Thurber, Texas was completely owned by Texas and Pacific Coal Company, making it the first town to be completely company owned. Residents of Thurber shopped in company stores, went to company schools, and worshiped in company churches. Miners were even paid in Thurber dollars, money that was only usable inside the city limits of Thurber. In 1903, workers struck against unfair pay and working conditions, ushering in the modern labor movement in the southwest and making Thurber the first completely unionized city in the country.
With such a solid claim in the history of the South, It is almost surprising to see that the only remnants are a single smokestack, a few foundations, and crumbling cemetery. To explore the history of Thurber, the best place to start is the W.K. Gordon Center for the Industrial History of Texas. This mouthful of a museum is dedicated to the history of Thurber, and begins with an informative 20 minute presentation that gives a good picture of the town at its peak. Exhibits throughout the small museum present vignettes of life in Thurber along with motion sensitive recordings of actual town members telling their stories.
Next to the museum, a handful of original buildings from Thurber are available for touring. These buildings are not a part of the museum price, and they are somewhat in disrepair. Still, you can tour a typical tract house, most of which were removed from their foundations and sold for $50 when the town disintegrated. The Catholic Church and the bandstand are also preserved for the public. A word of warning: if you don’t like wasps or grass burrs, watch out. We had a run in with both of these stinging annoyances while we were touring.
The view from the elevated museum steps you get the impression that Thurber is not so much a ghost town, but a gone town. The remaining smokestack and foundations can be seen and pondered from this vantage point. The smokestack was formerly a part of the high tech electrical plant of Thurber.
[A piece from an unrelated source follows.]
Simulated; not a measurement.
{"formula": "Cu2(OH)3Cl", "space_group": "P2_1/c", "property": "relaxed structure and formation energy", "method": {"name": "r²SCAN", "program": "dft", "known_error": "On oxides and halides in our tests, it missed measured formation enthalpies by 0.07 eV per atom and volumes by 1% on average. Its competing phases and elements may have used any of our builds. Put on one zero, their energies agreed within 0.13 meV per atom in nine of ten, but about one magnetic run in fifty ended in another state."}, "notes": ["The hull is built from a list of measured and predicted phases of these elements, in the same method. Most of those were relaxed by a learned potential and then loosely by DFT, which in a few left the potential's cell as it was.", "In our tests the cohesive energies of 22 transition metals missed by 0.4 eV per atom on average, and a compound carries its elements' errors in proportion.", "The formation energy leaves out zero-point energy, which matters with so much hydrogen.", "A label such as Cu1 counts that element's sites, in the structure's order.", "The formation energy is relative to fcc Cu, O₂ molecules, H₂ molecules and Cl₂ molecules.", "r²SCAN can choose the wrong magnetic order, or give one to a crystal that really has none."], "caution": "Some of these results are doubtful; see the notes after them.", "values": {"formation_energy_eV_per_atom": -0.917, "energy_above_hull_meV_per_atom": 0, "cohesive_energy_eV_per_atom": 3.65, "band_gap_eV": 1.2, "gap_is_direct": false, "least_direct_gap_eV": 1.22, "density_g_per_cm3": 3.76, "volume_Å3_per_atom": 10.48, "magnetic_order": "antiferromagnetic", "kind_of_order_is_decided_in_this_method": true, "net_moment_μB_per_formula_unit": 0.0, "dimensions_of_bonding": 3, "is_polar": false, "nearest_neighbours_Å": {"O–H": 0.97, "Cu–O": 1.92, "H–Cl": 2.05}, "neighbours": {"Cu1": "6 O (2 at 1.97, 2 at 2.01 and 2 at 2.41 Å)", "Cu2 and Cu3": "4 O at 1.92 to 2.00 Å and 2 Cl at 2.77 to 2.93 Å [CuO₄Cl₂ octahedron, uneven bonds, angles 77 to 103°]", "O1 and O2": "1 H at 0.98 Å and 3 Cu at 1.97 to 2.01 Å", "O3": "1 H at 0.97 Å and 3 Cu (1 at 1.92, 1 at 1.94 and 1 at 2.41 Å, the nearest two 127° apart)", "H1, H2 and H3": "1 O at 0.97 to 0.98 Å, facing 1 Cl at 2.05 to 2.12 Å (O–H···Cl 164 to 165°)", "Cl": "1 H at 2.05 Å (bonded to another atom) and 3 Cu (1 at 2.77, 1 at 2.80 and 1 at 2.93 Å)"}, "shortest_distances_of_other_pairs_Å": {"Cu–Cu": 2.96}, "lowest_mixture_of_other_formulas": [{"formula": "Cu(OH)Cl", "space_group": "P2_1/c", "share_of_atoms": 0.444, "formation_energy_eV_per_atom": -0.878, "structure_is_from": "the Materials Project"}, {"formula": "H2O", "space_group": "Cmc2_1", "share_of_atoms": 0.333, "formation_energy_eV_per_atom": -1.045, "structure_is_from": "the Materials Project"}, {"formula": "CuO", "space_group": "C2/c", "share_of_atoms": 0.222, "formation_energy_eV_per_atom": -0.771, "structure_is_from": "the Materials Project"}], "energy_above_that_mixture_meV_per_atom": -8}, "measured": ["Measured at an unlisted temperature: a = 6.168 Å, b = 6.833 Å, c = 10.158 Å and β = 117.30° (Malcherek and Schlüter, Acta Crystallographica B, 2009; COD 9014704). The relaxed volume is 0.8% smaller. In the measured cell, the relaxed fractional coordinates put every atom within 0.09 Å of its measured place.", "The calculation began from the structure of COD 2104366 (Malcherek and Schlüter, Acta Crystallographica B, 2009, doi:10.1107/S0108768109013901).", "The measured magnetic order is antiferromagnetic, at low temperature (quoted by Zhao et al., arXiv:1904.03798, 2019).", "The measured Néel temperature is 18.1 K, the upper of two magnetic transitions, from the specific heat (quoted by Puphal et al., arXiv:1811.02462, 2018).", "A real order can be non-collinear, or repeat over a longer distance than any of the few arrangements that are calculated.", "Measured on Cu2(OH)3Cl (phase not stated): density 3.75 g/cm³ (298 K).", "Measured on Cu2(OH)3Cl (atacamite, Pnma): density 3.756 g/cm³ (calculated from X-ray cell).", "Measured on Cu4Cl2(OH)6 (atacamite, Pnma): formation enthalpy -396.2 kcal/mol.", "Measured: volume 10.45 Å³/atom (diffraction).", "Measured: volume 10.53 Å³/atom (294 K, diffraction)."], "structure": {"cell": {"a": 6.155, "b": 6.86, "c": 10.025, "beta": 116.94}, "sites": [["Cu", "2a", 0, 0, 0], ["Cu", "2b", 0.5, 0, 0], ["Cu", "4e", 0.0095, 0.2315, 0.2523], ["O", "4e", 0.1414, 0.5222, 0.7239], ["O", "4e", 0.2175, 0.6743, 0.46], ["O", "4e", 0.2658, 0.2104, 0.9478], ["H", "4e", 0.3046, 0.185, 0.5207], ["H", "4e", 0.2665, 0.7124, 0.0272], ["H", "4e", 0.3199, 0.5232, 0.7695], ["Cl", "4e", 0.3115, 0.5083, 0.1877]], "relaxed_in": "r²SCAN", "before_relaxation": {"source": "a measured one from the Crystallography Open Database", "space_group": "P2_1/c", "cell": {"a": 6.123, "b": 6.835, "c": 10.155, "beta": 116.9}, "sites": [["Cu", "2a", 0, 0, 0], ["Cu", "2b", 0.5, 0, 0], ["Cu", "4e", 0.0035, 0.2456, 0.2506], ["O", "4e", 0.1478, 0.5056, 0.7321], ["O", "4e", 0.2265, 0.6845, 0.459], ["O", "4e", 0.2377, 0.1944, 0.9568], ["H", "4e", 0.247, 0.202, 0.527], ["H", "4e", 0.26, 0.707, 0.03], ["H", "4e", 0.301, 0.507, 0.721], ["Cl", "4e", 0.3062, 0.5014, 0.1939]]}}, "notes_on_the_results": {"notes": ["DFT reaches this structure both by itself and after a learned potential has taken the relaxation's first steps. No distortion of lower symmetry was looked for, except any that an order of spins or orbitals brings, so the crystal may be unstable against one.", "Through its 6 O, Cu1 shares edges with 6 Cu. Through their 4 O and 2 Cl, Cu2 and Cu3 each share edges with 6 Cu.", "Another structure of this formula, a measured one (COD 9007718) in space group Pnma, lies 1 meV per atom above the crystal, which counts as a tie, and has nearly the same volume.", "The relaxed crystal is itself among the listed phases, one from the Materials Project, and the Materials Project or the COD lists a sample in its space group.", "The band gap is indirect, from a point near k = (0, 0.38, 0.25) to a point near k = (0.44, 0.17, −0.37). The least direct gap lies at a point near k = (0.02, 0.5, −0.21). Here k is in the reciprocal axes of the conventional cell.", "Without a U, the gap in r²SCAN of a compound with moments on an open d shell can be several times too narrow."]}, "run_times": {"relaxation_and_ground_state": ["The learned potential PET-MAD, first guess at the structure, which DFT may not use (36 atoms): 14 s on 4 vCPUs (AMD EPYC).", "r²SCAN single point, 62 runs (spin-polarised): from 5 s (36 atoms, 24 k-points) to 46 s (36 atoms, 96 k-points) on 16 vCPUs, summing to 22 min.", "r²SCAN single point (36 atoms, 36 k-points, light settings): 18 s on 4 vCPUs (Intel Xeon).", "r²SCAN relaxation, 8 runs (36 atoms, spin-polarised): from 32 s (24 k-points, 6 steps) to 89 s (96 k-points, 2 steps) on 16 vCPUs (Intel Xeon), summing to 7.2 min.", "r²SCAN single point with band energies, 2 runs (36 atoms, 96 k-points, spin-polarised): 29 s (bands at 83 k-points) and 85 s (bands at 124 k-points) on 16 vCPUs.", "Together these used 8.4 vCPU-hours."]}}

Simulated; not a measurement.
{"formula": "Hf2(CN2)N2", "space_group": "P-3m1", "property": "point defect", "of": {"defect": "interstitial Cu"}, "method": {"name": "HSE06 supercell at one k-point, with the atoms held where r²SCAN left them after a search in PBEsol, and corrected for its size", "program": "VASP 6.6.1, with our DFT code for the band gap and the permittivities, and pydefect 0.10.1 for the correction", "known_error": "Twelve levels of V to Ni in five semiconductors, none an oxide or halide, lay 0.2 eV too near the valence band on average and up to 0.75."}, "notes": ["Charges from +3 to −1 were calculated, in a supercell of 63 atoms whose images lie 10.1 Å apart. There, at one mean-value k-point, away from Γ, VASP relaxed 14 defect structures with PBEsol, and then, with r²SCAN, the best at each charge that the defect held. A relaxation stops, often at its first step in the second functional, once it is predicted to gain under 4 meV more in the first or 8 meV in the second, and that gain is counted. One that runs out of steps may have up to 50 meV left. The size correction (after Kumagai and Oba) uses a static permittivity of 16.9 to 18.3 by axis.", "Where Cu has a partly filled d or f shell, its levels are less sure, since its structures and spins come from semilocal functionals, and a hybrid too can misplace such a shell.", "Only its likeliest places were calculated, so a lower one may have been missed. Only the nearest neighbours are listed, so longer bonds may be left out.", "The remaining notes are on the crystal's structure and ground state.", "The gap in r²SCAN is typically 20 to 30% too narrow, by our tests."], "caution": "Some of these results are doubtful; see the notes after them.", "values": {"host_band_gap_eV": 3.54, "stable_charges": [1, -1], "transition_levels": [{"charges": "+1/-1", "above_valence_band_eV": 2.66, "below_conduction_band_eV": 0.89}]}, "structure": {"cell": {"a": 3.515, "c": 8.04}, "sites": [["Hf", "2d", "1/3", "2/3", 0.3358], ["C", "1a", 0, 0, 0], ["N", "2c", 0, 0, 0.1524], ["N", "2d", "1/3", "2/3", 0.6057]], "relaxed_in": "r²SCAN", "starting_structure": "a calculated one, made by putting other elements into a structure from the Materials Project or the Crystallography Open Database and relaxing it with the learned potential PET-OMat"}, "ground_state": {"method": "r²SCAN", "program": "our DFT code", "energy_above_hull_meV_per_atom": 0, "magnetic_order": "none"}, "notes_on_the_results": {"notes": ["VASP then ran HSE06 on five of the defect's structures and on the perfect cell, with the atoms held. Those are the states that were stable in r²SCAN or might become so, with any other spin that lay lowest in PBEsol but that neither of the two could hold, and the hybrid hasn't tested any other charge. The valence-band top is the perfect cell's highest level, moved by r²SCAN's step from its k-point to the true top, and the gap of 3.5 eV is HSE06's by our DFT code. These values leave out spin–orbit coupling, which hardly changes the ground state's gap.", "As the Fermi level rises through the gap, the defect's charge goes from +1 to −1. (+1/−1) lies 2.66 eV above the valence-band top and 0.89 eV below the conduction-band bottom. It takes more than one electron at once (negative U), and there the charge 0 lies 0.30 eV higher.", "Counting from the valence-band top, the study from r²SCAN's energies, in the same gap, has (+1/−1) at 2.46 eV.", "At a charge of +1, it has 4 N at 2.06 Å and 3 C at 2.38 Å. At a charge of −1, it has 3 C at 1.90 to 2.56 Å, 2 N at 2.05 to 2.30 Å and 1 Hf at 2.76 Å.", "HSE06 often makes so wide a gap too narrow, by a few tenths of an eV or, in the widest, by over 2 eV, so levels may lie further from one edge or both than is given, and one just inside the true gap may be missed."]}, "run_times": {"this_property": ["Our DFT code, r²SCAN single point (7 atoms, 144 k-points): 6 s on 4 vCPUs (AMD EPYC).", "Our DFT code, HSE06 single point with band energies (7 atoms, 144 k-points, bands at 1 k-point): 23 s on 16 vCPUs (AMD EPYC).", "Our DFT code, r²SCAN single point with band energies (7 atoms, 243 k-points, bands at 4 k-points): 6 s on 4 vCPUs (AMD EPYC).", "Our DFT code, r²SCAN DFPT Γ-point phonons, permittivity and Born charges with their ground state (7 atoms, 144 k-points, further k-points of its own for the field's response): 16 s on 16 vCPUs (AMD EPYC).", "pydefect, finite-size charge corrections, 20 runs: 2 to 3 s each on 4 vCPUs, summing to 46 s.", "Its runs, timed or not, include those on the perfect crystal, and the semilocal search for the defect's structures."]}}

At the demise of the city, one of the founders begged for at least the smokestack to remain and so it does.
One of the only other remaining buildings, the Company Store, has been converted into a homestyle restaurant where they serve typical Texas diner fare and the quite possibly the best French fries ever made. Photos and memorabilia line the walls making this the perfect place to fill up and learn more about Thurber.
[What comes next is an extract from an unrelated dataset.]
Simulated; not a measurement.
{"formula": "AgAu7In2Sn2", "space_group": "I4/mmm", "property": "orbital make-up of the electronic states", "method": {"name": "r²SCAN, with Löwdin's projections of the states", "program": "our DFT code", "known_error": "In our tests on 61 crystals, our DFT code and VASP agreed within 0.05 eV on a centre and 1 point on a share nine times in ten, but another choice of orbitals often changes a share by 10 to 60% of itself, and typically moves a centre by 0.1 eV, or by 0.3 for an early metal's d and 0.7 for a metal's p."}, "notes": ["Our DFT code projects the states on free atoms' orbitals, made orthogonal by Löwdin's method, and our own script averages over energy, so counts and shares are approximate.", "A shell's centre is the mean energy of the middle 80% of its filled states, over all its element's atoms, and its marks are the means around their 10% and 90% points. Its count includes its share of the bonds, so a formally empty shell has one too.", "Energies are from the Fermi level, and states are counted down to −12 eV, or −17 for In 5s, In 5p, Sn 5s and Sn 5p. A shell may have gaps between its marks, so its centre is a mean and needn't be a level. Weight in a distant band can pull a mark far out, and the centre too.", "Densities of states are of both spins, and are converged to about 5%, except beside narrow peaks and in dips. Those at the Fermi level are averaged over about 0.1 eV, so beside a steep edge they take in its tail.", "The rest of the states lies in shells that aren't named, such as most elements' outer s, or in no orbital, as between the atoms. Most metals' empty p shells aren't projected on, so their neighbours' counts and shares take in part of that weight.", "These states are calculated without spin–orbit coupling, which would split Au 5d, In 5p and Sn 5p."], "structure": {"cell": {"a": 3.97, "c": 34.185}, "sites": [["Ag", "2a", 0, 0, 0], ["Au", "2b", 0, 0, 0.5], ["Au", "4e", 0, 0, 0.2976], ["Au", "8g", 0, 0.5, 0.0651], ["In", "4e", 0, 0, 0.376], ["Sn", "4e", 0, 0, 0.2152]], "relaxed_in": "r²SCAN", "starting_structure": "a calculated one from the Alexandria database"}, "values": {"filled_shells": {"Ag 4d": {"electrons_per_atom": 9.9, "centre_eV": -4.51, "lower_mark_eV": -6.3, "upper_mark_eV": -2.9}, "Au 5d": {"electrons_per_atom": 9.7, "centre_eV": -4.73, "lower_mark_eV": -6.3, "upper_mark_eV": -3.0}, "In 5s": {"electrons_per_atom": 1.5, "centre_eV": -5.13, "lower_mark_eV": -8.0, "upper_mark_eV": -1.2}, "In 5p": {"electrons_per_atom": 1.9, "centre_eV": -3.21, "lower_mark_eV": -7.1, "upper_mark_eV": -0.4}, "Sn 5s": {"electrons_per_atom": 1.7, "centre_eV": -6.95, "lower_mark_eV": -9.7, "upper_mark_eV": -1.8}, "Sn 5p": {"electrons_per_atom": 2.5, "centre_eV": -3.35, "lower_mark_eV": -7.1, "upper_mark_eV": -0.6}}, "states_at_the_fermi_level_per_eV_per_atom": 0.35, "mean_states_per_eV_per_atom_in_ranges_from_the_fermi_level": {"−1.5 to 0 eV": 0.33, "−0.3 to 0 eV": 0.29, "0 to 0.3 eV": 0.38, "0 to 1.5 eV": 0.36}, "shares_at_the_fermi_level_percent": {"Sn 5p": 28, "In 5p": 24, "Au 5d": 12, "In 5s": 4, "Sn 5s": 4, "Ag 4d": 1, "the rest": 27}, "states_at_the_fermi_level_per_eV_per_atom_of_its_element": {"Ag 4d": 0.041, "Au 5d": 0.072, "In 5s": 0.081, "In 5p": 0.49, "Sn 5s": 0.081, "Sn 5p": 0.58}}, "ground_state": {"method": "r²SCAN", "program": "our DFT code", "energy_above_hull_meV_per_atom": 75, "magnetic_order": "none"}, "notes_on_the_results": {"notes": ["Within 1.5 eV of the Fermi level the density of states, per eV and atom and averaged over about 0.1 eV, is highest (0.41) at −0.40 eV. Within 1.5 eV of the Fermi level it is lowest (0.28) at −0.75 eV.", "The remaining notes are on the crystal's structure and ground state.", "The crystal's relaxation began in space group C2/m with 12 atoms in the primitive cell, and ended within 0.03 Å of the higher symmetry of space group I4/mmm."]}, "run_times": {"this_property": ["Our DFT code, r²SCAN single point with density of states (12 atoms, 243 k-points, 1,156-point k-mesh for the density of states): 97 s on 16 vCPUs (Intel Xeon)."]}}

Before leaving town, a tour of the town cemetery is a must. Over a 1000 headstones from 1880 and on are the only physical remains of the lives that built the town of Thurber. Most strikingly, the headstones are written in a potpourri of languages, mostly Italian, Spanish, and Polish, representing the many immigrant families that called Thurber home.
Vast amounts of coal deposits still remain underground beneath the broken foundations and the singular smokestack. It is possible that the town may one day boom again and be filled with new residents with new stories. Until then, the ghostly stories that still whisper through the brick buildings forged from the ground beneath will have to do.